April being the cruelest month, etcetera

It's been almost a year since he dumped me.

*gingerly pokes wounds*

Nope, still fresh. Scabbed a little, maybe. Nowhere near healed. Whatever battle I was supposed to fight, whatever test the universe was giving me, I lost. Too weak to survive one stupid breakup intact.

And I'm a stupid donkey for having my first LJ post in foreverandaday be emo.* It's not like there isn't other stuff I keep meaning to post. Like postmortems on the LARPs I ran, or the tabletop game that's been brewing in my head, or the quiz that told me I was Chip Delaney. But I have a splitting headache, and feel like I'm going to throw up, and have just realized that I've been walking around with a dead spot in place of my heart for a year.

I'm going to take my painkillers and my antidepressant and go the fuck to sleep now. I had better feel better in the morning.

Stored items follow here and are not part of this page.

Relaxed structures from a DFT study of the reaction Si3H8(g) → SiH(SiH3)2* + H* (dissociative adsorption) at the two atoms of one dimer (bare Si and bare Si) on otherwise H-covered Si(001)-2×1

They can include metastable forms and reference structures, such as a clean host or a free molecule. Learned potentials proposed many of the starting structures, and made any amorphous part.

A slab (H54Si115), relaxed in r2SCAN+rVV10 with the first 64 atoms held:
169
Lattice="15.3748 0 0 0 15.3748 0 0 0 27.5" pbc="T T F"
H 1.922 0.789 6
H 5.766 0.789 6
H 9.609 0.789 6
H 13.453 0.789 6
H 1.922 3.055 6
H 5.766 3.055 6
H 9.609 3.055 6
H 13.453 3.055 6
H 1.922 4.633 6
H 5.766 4.633 6
H 9.609 4.633 6
H 13.453 4.633 6
H 1.922 6.899 6
H 5.766 6.899 6
H 9.609 6.899 6
H 13.453 6.899 6
H 1.922 8.476 6
H 5.766 8.476 6
H 9.609 8.476 6
H 13.453 8.476 6
H 1.922 10.742 6
H 5.766 10.742 6
H 9.609 10.742 6
H 13.453 10.742 6
H 1.922 12.32 6
H 5.766 12.32 6
H 9.609 12.32 6
H 13.453 12.32 6
H 1.922 14.586 6
H 5.766 14.586 6
H 9.609 14.586 6
H 13.453 14.586 6
Si 1.922 1.922 6.968
Si 5.766 1.922 6.968
Si 9.609 1.922 6.968
Si 13.453 1.922 6.968
Si 1.922 5.766 6.968
Si 5.766 5.766 6.968
Si 9.609 5.766 6.968
Si 13.453 5.766 6.968
Si 1.922 9.609 6.968
Si 5.766 9.609 6.968
Si 9.609 9.609 6.968
Si 13.453 9.609 6.968
Si 1.922 13.453 6.968
Si 5.766 13.453 6.968
Si 9.609 13.453 6.968
Si 13.453 13.453 6.968
Si 0 1.922 8.327
Si 3.844 1.922 8.327
Si 7.687 1.922 8.327
Si 11.531 1.922 8.327
Si 0 5.766 8.327
Si 3.844 5.766 8.327
Si 7.687 5.766 8.327
Si 11.531 5.766 8.327
Si 0 9.609 8.327
Si 3.844 9.609 8.327
Si 7.687 9.609 8.327
Si 11.531 9.609 8.327
Si 0 13.453 8.327
Si 3.844 13.453 8.327
Si 7.687 13.453 8.327
Si 11.531 13.453 8.327
Si 3.877 0 9.685
Si 7.655 -0.001 9.683
Si 11.567 0 9.682
Si 15.344 -0.001 9.682
Si 3.874 3.844 9.685
Si 7.651 3.843 9.681
Si 11.564 3.844 9.685
Si 15.338 3.845 9.685
Si 3.876 7.687 9.685
Si 7.661 7.687 9.686
Si 11.567 7.687 9.687
Si 15.34 7.687 9.685
Si 3.873 11.531 9.683
Si 7.653 11.532 9.681
Si 11.566 11.531 9.683
Si 15.338 11.53 9.686
Si 9.608 11.537 10.949
Si 1.923 0 10.959
Si 9.611 -0.001 10.953
Si 1.919 3.845 10.959
Si 9.604 3.841 10.953
Si 1.921 7.687 10.959
Si 9.614 7.687 10.966
Si 1.919 11.53 10.958
Si 5.767 0.002 11.126
Si 5.765 3.842 11.125
Si 13.451 3.85 11.131
Si 5.77 7.686 11.123
Si 13.455 7.687 11.132
Si 5.764 11.534 11.122
Si 13.45 11.523 11.133
Si 13.457 15.372 11.122
Si 1.923 1.922 12.274
Si 9.612 1.919 12.265
Si 1.918 5.766 12.277
Si 9.641 5.759 12.279
Si 1.918 9.609 12.275
Si 9.643 9.619 12.271
Si 1.922 13.452 12.274
Si 9.617 13.454 12.268
Si 5.768 1.923 12.531
Si 13.458 1.919 12.518
Si 5.761 5.765 12.528
Si 13.439 5.769 12.54
Si 5.758 9.609 12.52
Si 13.436 9.604 12.542
Si 5.766 13.453 12.526
Si 13.454 13.451 12.525
Si 7.798 9.652 13.743
Si 0.109 1.922 13.767
Si 3.735 1.922 13.769
Si 7.805 1.922 13.766
Si 11.428 1.918 13.75
Si 7.799 5.723 13.762
Si 0.103 5.768 13.77
Si 3.732 5.765 13.77
Si 11.419 5.823 13.802
Si 11.414 9.544 13.804
Si 0.104 9.607 13.768
Si 3.732 9.61 13.768
Si 11.426 13.445 13.766
Si 0.109 13.452 13.767
Si 3.735 13.453 13.768
Si 7.803 13.458 13.756
Si 8.663 7.694 14.705
Si 0.718 0 14.986
Si 3.126 0 14.987
Si 8.415 -0.001 14.983
Si 10.822 -0.001 14.978
Si 0.714 3.845 14.987
Si 3.123 3.842 14.989
Si 8.449 3.826 14.999
Si 10.86 3.847 14.97
Si 0.718 7.689 14.991
Si 3.126 7.688 14.988
Si 0.716 11.529 14.987
Si 3.125 11.532 14.987
Si 10.84 11.511 14.98
Si 8.431 11.55 14.983
Si 10.977 7.682 15.224
H 7.879 7.634 16.265
H 0.184 0 16.38
H 3.662 0 16.381
H 11.357 0.007 16.372
H 0.181 3.842 16.382
H 3.66 3.844 16.383
H 7.892 3.834 16.385
H 11.403 3.789 16.359
H 0.19 7.691 16.388
H 3.669 7.689 16.38
H 0.184 11.531 16.382
H 3.662 11.531 16.381
H 11.349 11.537 16.386
H 7.864 11.551 16.364
H 7.877 15.371 16.376
H 9.124 9.495 17.246
H 9.891 5.368 17.486
H 13.135 6.511 17.511
Si 8.579 8.161 17.579
H 12.385 8.738 18.168
Si 10.075 6.553 18.361
H 7.33 8.341 18.377
Si 12.295 7.287 18.455
H 9.568 6.169 19.716
H 12.812 7.053 19.836

A slab (H54Si115), relaxed in r2SCAN+rVV10 with the first 64 atoms held:
169
Lattice="15.3748 0 0 0 15.3748 0 0 0 27.5" pbc="T T F"
H 1.922 0.789 6
H 5.766 0.789 6
H 9.609 0.789 6
H 13.453 0.789 6
H 1.922 3.055 6
H 5.766 3.055 6
H 9.609 3.055 6
H 13.453 3.055 6
H 1.922 4.633 6
H 5.766 4.633 6
H 9.609 4.633 6
H 13.453 4.633 6
H 1.922 6.899 6
H 5.766 6.899 6
H 9.609 6.899 6
H 13.453 6.899 6
H 1.922 8.476 6
H 5.766 8.476 6
H 9.609 8.476 6
H 13.453 8.476 6
H 1.922 10.742 6
H 5.766 10.742 6
H 9.609 10.742 6
H 13.453 10.742 6
H 1.922 12.32 6
H 5.766 12.32 6
H 9.609 12.32 6
H 13.453 12.32 6
H 1.922 14.586 6
H 5.766 14.586 6
H 9.609 14.586 6
H 13.453 14.586 6
Si 1.922 1.922 6.968
Si 5.766 1.922 6.968
Si 9.609 1.922 6.968
Si 13.453 1.922 6.968
Si 1.922 5.766 6.968
Si 5.766 5.766 6.968
Si 9.609 5.766 6.968
Si 13.453 5.766 6.968
Si 1.922 9.609 6.968
Si 5.766 9.609 6.968
Si 9.609 9.609 6.968
Si 13.453 9.609 6.968
Si 1.922 13.453 6.968
Si 5.766 13.453 6.968
Si 9.609 13.453 6.968
Si 13.453 13.453 6.968
Si 0 1.922 8.327
Si 3.844 1.922 8.327
Si 7.687 1.922 8.327
Si 11.531 1.922 8.327
Si 0 5.766 8.327
Si 3.844 5.766 8.327
Si 7.687 5.766 8.327
Si 11.531 5.766 8.327
Si 0 9.609 8.327
Si 3.844 9.609 8.327
Si 7.687 9.609 8.327
Si 11.531 9.609 8.327
Si 0 13.453 8.327
Si 3.844 13.453 8.327
Si 7.687 13.453 8.327
Si 11.531 13.453 8.327
Si 3.877 0 9.682
Si 7.654 0 9.683
Si 11.563 0 9.684
Si 15.341 0 9.685
Si 3.882 3.846 9.688
Si 7.652 3.843 9.682
Si 11.566 3.843 9.681
Si 15.344 3.844 9.685
Si 3.878 7.687 9.686
Si 7.649 7.687 9.684
Si 11.557 7.687 9.685
Si 15.344 7.687 9.684
Si 3.882 11.529 9.688
Si 7.652 11.533 9.681
Si 11.567 11.532 9.681
Si 15.345 11.531 9.684
Si 9.61 3.836 10.948
Si 9.61 11.539 10.946
Si 1.922 0.002 10.957
Si 1.924 3.846 10.959
Si 1.922 7.689 10.96
Si 9.602 7.685 10.958
Si 1.924 11.53 10.96
Si 9.608 15.372 10.959
Si 5.764 0 11.124
Si 13.451 -0.001 11.127
Si 13.453 3.843 11.125
Si 5.771 3.852 11.135
Si 5.763 7.686 11.133
Si 13.45 7.687 11.12
Si 5.771 11.523 11.135
Si 13.455 11.534 11.123
Si 1.922 1.923 12.274
Si 9.603 1.92 12.269
Si 1.924 5.767 12.277
Si 9.567 5.755 12.267
Si 1.923 9.609 12.28
Si 9.565 9.618 12.259
Si 1.924 13.454 12.272
Si 9.606 13.451 12.275
Si 5.766 1.922 12.524
Si 13.452 1.922 12.528
Si 5.788 5.772 12.546
Si 13.454 5.77 12.524
Si 5.789 9.601 12.543
Si 13.46 9.607 12.52
Si 5.768 13.453 12.523
Si 13.45 13.451 12.531
Si 11.409 5.736 13.741
Si 11.411 9.642 13.725
Si 0.108 1.923 13.768
Si 3.735 1.924 13.767
Si 7.793 1.926 13.765
Si 11.416 1.919 13.761
Si 0.108 5.766 13.771
Si 3.742 5.768 13.766
Si 7.81 5.845 13.814
Si 7.81 9.528 13.809
Si 0.108 9.613 13.779
Si 3.745 9.608 13.765
Si 7.794 13.445 13.768
Si 11.418 13.448 13.772
Si 0.111 13.456 13.764
Si 3.738 13.455 13.764
Si 10.511 7.693 14.676
Si 0.72 0.001 14.986
Si 3.128 0.001 14.985
Si 8.398 -0.001 14.982
Si 10.806 0 14.986
Si 0.719 3.843 14.988
Si 3.128 3.847 14.987
Si 10.78 3.833 14.979
Si 8.371 3.865 14.975
Si 0.73 7.687 14.986
Si 3.136 7.689 14.988
Si 0.729 11.54 14.986
Si 3.136 11.531 14.982
Si 8.372 11.503 14.975
Si 10.78 11.527 14.985
Si 8.221 7.689 15.286
H 11.329 7.956 16.232
H 3.661 0 16.38
H 7.867 0.001 16.378
H 11.343 0.006 16.38
H 0.181 3.846 16.382
H 3.658 3.844 16.383
H 7.861 3.829 16.379
H 11.352 3.839 16.362
H 13.096 6.31 16.409
H 0.207 7.675 16.388
H 3.659 7.689 16.386
H 3.665 11.535 16.379
H 7.863 11.53 16.38
H 11.336 11.49 16.373
H 0.205 11.556 16.384
H 0.183 15.373 16.38
H 13.895 9.821 17.101
Si 12.213 7.166 17.24
H 9.596 5.445 17.722
Si 13.348 8.979 18.192
Si 10.682 5.993 18.566
H 12.38 9.76 18.999
H 14.447 8.487 19.059
H 11.411 4.9 19.256
H 10.126 6.932 19.569

A slab (H54Si115), relaxed in r2SCAN+rVV10 with the first 64 atoms held:
169
Lattice="15.3748 0 0 0 15.3748 0 0 0 27.5" pbc="T T F"
H 1.922 0.789 6
H 5.766 0.789 6
H 9.609 0.789 6
H 13.453 0.789 6
H 1.922 3.055 6
H 5.766 3.055 6
H 9.609 3.055 6
H 13.453 3.055 6
H 1.922 4.633 6
H 5.766 4.633 6
H 9.609 4.633 6
H 13.453 4.633 6
H 1.922 6.899 6
H 5.766 6.899 6
H 9.609 6.899 6
H 13.453 6.899 6
H 1.922 8.476 6
H 5.766 8.476 6
H 9.609 8.476 6
H 13.453 8.476 6
H 1.922 10.742 6
H 5.766 10.742 6
H 9.609 10.742 6
H 13.453 10.742 6
H 1.922 12.32 6
H 5.766 12.32 6
H 9.609 12.32 6
H 13.453 12.32 6
H 1.922 14.586 6
H 5.766 14.586 6
H 9.609 14.586 6
H 13.453 14.586 6
Si 1.922 1.922 6.968
Si 5.766 1.922 6.968
Si 9.609 1.922 6.968
Si 13.453 1.922 6.968
Si 1.922 5.766 6.968
Si 5.766 5.766 6.968
Si 9.609 5.766 6.968
Si 13.453 5.766 6.968
Si 1.922 9.609 6.968
Si 5.766 9.609 6.968
Si 9.609 9.609 6.968
Si 13.453 9.609 6.968
Si 1.922 13.453 6.968
Si 5.766 13.453 6.968
Si 9.609 13.453 6.968
Si 13.453 13.453 6.968
Si 0 1.922 8.327
Si 3.844 1.922 8.327
Si 7.687 1.922 8.327
Si 11.531 1.922 8.327
Si 0 5.766 8.327
Si 3.844 5.766 8.327
Si 7.687 5.766 8.327
Si 11.531 5.766 8.327
Si 0 9.609 8.327
Si 3.844 9.609 8.327
Si 7.687 9.609 8.327
Si 11.531 9.609 8.327
Si 0 13.453 8.327
Si 3.844 13.453 8.327
Si 7.687 13.453 8.327
Si 11.531 13.453 8.327
Si 3.878 0 9.685
Si 7.656 0 9.684
Si 11.565 0 9.683
Si 15.343 0 9.683
Si 3.874 3.844 9.684
Si 7.653 3.843 9.681
Si 11.566 3.843 9.683
Si 15.337 3.846 9.687
Si 3.875 7.687 9.684
Si 7.661 7.687 9.685
Si 11.569 7.687 9.685
Si 15.34 7.687 9.685
Si 3.874 11.531 9.684
Si 7.653 11.532 9.68
Si 11.566 11.532 9.683
Si 15.337 11.53 9.686
Si 9.608 3.837 10.949
Si 9.607 11.536 10.95
Si 1.922 -0.001 10.957
Si 9.611 -0.001 10.958
Si 1.919 3.845 10.959
Si 1.921 7.686 10.959
Si 9.615 7.686 10.962
Si 1.919 11.531 10.957
Si 5.768 -0.001 11.127
Si 13.455 0.001 11.124
Si 5.765 3.841 11.123
Si 13.448 3.853 11.136
Si 5.769 7.687 11.12
Si 13.455 7.687 11.133
Si 5.766 11.534 11.123
Si 13.449 11.524 11.134
Si 1.921 1.922 12.273
Si 9.615 1.922 12.271
Si 1.92 5.766 12.278
Si 9.647 5.755 12.269
Si 1.918 9.609 12.274
Si 9.649 9.616 12.268
Si 1.922 13.452 12.274
Si 9.613 13.452 12.272
Si 5.767 1.922 12.528
Si 13.452 1.923 12.525
Si 5.761 5.767 12.522
Si 13.431 5.773 12.546
Si 5.762 9.607 12.52
Si 13.434 9.604 12.542
Si 5.769 13.451 12.531
Si 13.454 13.454 12.523
Si 7.803 5.732 13.743
Si 7.804 9.645 13.742
Si 0.108 1.922 13.766
Si 3.734 1.92 13.765
Si 7.802 1.921 13.762
Si 11.425 1.93 13.769
Si 0.102 5.769 13.768
Si 3.736 5.764 13.773
Si 11.408 5.846 13.811
Si 11.414 9.535 13.806
Si 0.103 9.607 13.767
Si 3.734 9.612 13.764
Si 11.426 13.45 13.763
Si 0.109 13.452 13.767
Si 3.735 13.453 13.767
Si 7.803 13.451 13.77
Si 8.699 7.689 14.686
Si 0.717 0 14.985
Si 3.125 0 14.986
Si 8.413 0.001 14.986
Si 10.821 0.001 14.982
Si 0.713 3.845 14.984
Si 3.121 3.839 14.985
Si 8.435 3.833 14.985
Si 10.843 3.87 14.978
Si 0.716 7.688 14.989
Si 3.124 7.691 14.981
Si 0.716 11.529 14.985
Si 3.124 11.532 14.986
Si 8.444 11.536 14.99
Si 10.853 11.511 14.972
Si 11 7.696 15.274
H 7.71 7.803 16.172
H 0.184 0 16.38
H 3.662 0.002 16.38
H 7.876 0.003 16.38
H 0.184 3.84 16.381
H 3.651 3.83 16.382
H 7.873 3.837 16.37
H 11.35 3.842 16.384
H 0.195 7.689 16.388
H 3.662 7.703 16.376
H 0.185 11.531 16.381
H 3.663 11.528 16.38
H 7.887 11.51 16.378
H 11.372 11.547 16.373
H 11.352 15.373 16.378
H 5.385 5.608 17.311
H 8.988 6.087 17.334
Si 8.082 7.233 17.578
H 9.904 9.834 17.776
Si 6.002 6.47 18.348
H 5.113 7.615 18.659
Si 9.078 9.029 18.702
H 7.99 9.863 19.273
H 6.243 5.679 19.582
H 9.906 8.485 19.805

* Something I have realized: I have never been much of a person for "it is forbidden, thus I will do it and enjoy it." (Not that I don't do forbidden things--heck, I have a rack of sex toys on my wall--but I do them in spite of that, not because of that.) But, damn, I've realized that publicly posting about my negative emotions on LJ is a highly subversive thing, given my upbringing (show no negative emotions or you are yelled at) and my social conditioning from my two long-term relationships (showing negative emotions is manipulation, or overreacting, or childish; and Cyn in particular would get very upset with me if I posted to LJ about stuff.) So. Here I am doing the subversive thing and, in part, enjoying it because it is subversive.

Huh.

Jan. 26th, 2009

snark

In which I am pathetic about Ex-Boy, round 2938482374

Have just been informed by a mutual friend that Ex-Boy and his New Girl have returned from Germany--though I didn't think to ask whether this was permanent or temporary. (I thought she'd had a job there for a year, and it's been far less than that.) At the time, it simply seemed odd that I'd been talking with the Lily ([info]mllelaurel) and the Pooka ([info]pookit) about whether Ex-Boy and I would wind up heading in the friend direction at some point, and I was saying that his being in Germany was, uh, prohibitive. Cause, y'know, Germany.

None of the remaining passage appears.